A1189
Title: Covariance and autocovariance estimation on a Liouville quantum gravity sphere in a functional context
Authors: Andrej Srakar - Institute for Economic Research Ljubljana (Slovenia) [presenting]
Abstract: Research on spherical random fields and their applications has become an important part of probability, statistics and mathematical physics. Approaches are extended to study anisotropic spherical random fields previously unaddressed in this context area in random geometry, namely Liouville quantum gravity (LQG) spheres. The quantum Liouville theory was introduced in 1981 as a model for quantizing the bosonic string in the conformal gauge and gravity in two space-time dimensions. Liouville measure is formally the exponential of the Gaussian free field (GFF), and it is possible to study in depth its properties about SLE curves or geometrical objects in the plane that can be constructed out of the GFF. The problem of estimation of Green-type covariance is studied, and autocovariance functions of a continuous Gaussian free field are defined on an LQG sphere.
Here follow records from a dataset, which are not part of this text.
Task: estimate the transition-state theory on rev-vdW-DF2//r2SCAN+rVV10 result for the etch step (*O)Si(CH3)3 + FNO(g) → (*O)SiF(CH3)2 + CH3(NO)(g) (FNO replacing CH3) on α-cristobalite SiO₂(101) surface with 2.4 trimethylsiloxy groups/nm² and 2.4 OH/nm² (1.63 nm^2 surface supercell) (remark: r2SCAN+rVV10 missed its lab check on barriers; a lower path may exist).
Answer: log10 of the rate per empty site in s⁻¹ for gas-phase reactant at 1 Torr crossing the barrier at 25 °C -19.2, log10 of the rate per empty site in s⁻¹ for gas-phase reactant at 1 Torr crossing the barrier at 250 °C -10.8, log10 of the rate per empty site in s⁻¹ for gas-phase reactant at 1 Torr crossing the barrier at 600 °C -6.1 and base-10 logarithm of the forward rate constant in s⁻¹ at 25 °C, with the adsorbed state as the initial state -10.4

Q: What does r2SCAN on HSE06 geometries give for a C–H defect pair (C_Si–Hᵢ) in β-Si₃N₄ (P6₃/m) (charge 0, spin 1/2, about Cs symmetry, nucleus: N with 1 C at 1.47 Å and 2 Si at 1.77 to 1.80 Å, 1.47 Å from the atom with the most spin, mean of 2 alike) (remark: this charge is never the stable one)?
A: The spin density integrated over the atom's Voronoi cell is 0.058 electrons.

DFT results

crystal  symmetry  theory  result
Y3ScSi6Ge6  Cm  r2SCAN meta-GGA  mean Y–neighbor distance (10 nearest neighbors) 3.001 Å; mean Sc–neighbor distance (10 nearest neighbors) 2.903 Å
ordered YSi1.5Ge1.5  C2/m  r2SCAN meta-GGA  mean Y–neighbor distance (10 nearest neighbors) 3.013 Å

Computed values

| crystal | symmetry | system | theory | remark | result |
|---|---|---|---|---|---|
| cubic double perovskite Sr₂ZnWO₆ | - | pressure: 8 GPa | HSE06@PBE | - | calculated min. direct gap 4.960 eV |
| Pb₂CdSeTe₂ | I4mm | biaxially strained by +3% in the (001) plane, cell otherwise fixed | PW91 | doubtful | electronic DOS in a window of about ±0.2 eV centered on the Fermi energy 0.048 states/eV per atom |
DFT results

TiIr2Zn (space group P4/mmm, #123) by DFT (r2SCAN) → volume 14.1 Å³/atom
W2GaC (space group P6_3/mmc, #194), P = 4.5 GPa by DFT (r2SCAN) → volume 13.0 Å³/atom
Al2Si (space group P4/nmm, #129) by LAK → volume 15.9 Å³/atom
V2TiReS8 (space group Pmm2, #25) by rVV10 → volume 18.2 Å³/atom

First-principles data

formula, space group, method, formation energy [eV per atom]
Ag2ZnGeTe3Se, Cm, r²SCAN+rVV10, -0.19
rhombohedral AlZnPSe, R3m, r²SCAN+rVV10, -0.77
orthorhombic MgCd3Te4 (magnesium cadmium telluride), Amm2, r²SCAN+rVV10, -0.64
monoclinic Ag3MgF6 (silver magnesium fluoride), P21/c, DFT (r2SCAN), -1.99
rhombohedral Ag3SF, R3, DFT (r2SCAN), -0.53
cubic HgBe26Se27 (mercury beryllium selenide), F-43m, DFT (r2SCAN), -0.90
Cu2Te2Se, P-1, DFT (r2SCAN), -0.01
triclinic Sr7Cu16VO24 (strontium copper vanadium oxide), P1, r²SCAN+U, -1.52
First-principles data

Crystal & Symmetry & System & Theory & Remark & Result \\
\hline
spinel CdAl2S4 & - & - & optB88-vdW & - & ΔEf -1.22 eV atom⁻¹ \\
monoclinic Fe3Ni3C2 & C2 & - & revPBE & - & DOS near EF (about ±0.2 eV) 0.759 states/eV per atom; spin polarisation of the electronic states near the Fermi level -29.75 %; maximum atom-resolved spin moment 2.000 Bohr magnetons \\
orthorhombic Re3Fe3Ni2 & Amm2 & - & PBEsol & - & net magnetization 0.44 Bohr magnetons per atom \\
trigonal Ga2Ge2Se2S3 & P3m1 & fixed Sc2Ge2Se2S3 cell & rev-vdW-DF2 & doubtful: the result may have an error that comes from the set-up or the analysis & average Ga-site bond length (first coordination sphere) 2.584 Å \\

Their estimators are proposed within a functional data analysis context and study their asymptotics, including their computational aspects. In an application, data on sea surface temperature anomalies (temperature and salinity of the upper 2000 m of the ocean) is studied and recorded by Argo floats. In conclusion, extensions are discussed in many areas of studying spherical random fields and their relationship to probability and random geometry in a functional context.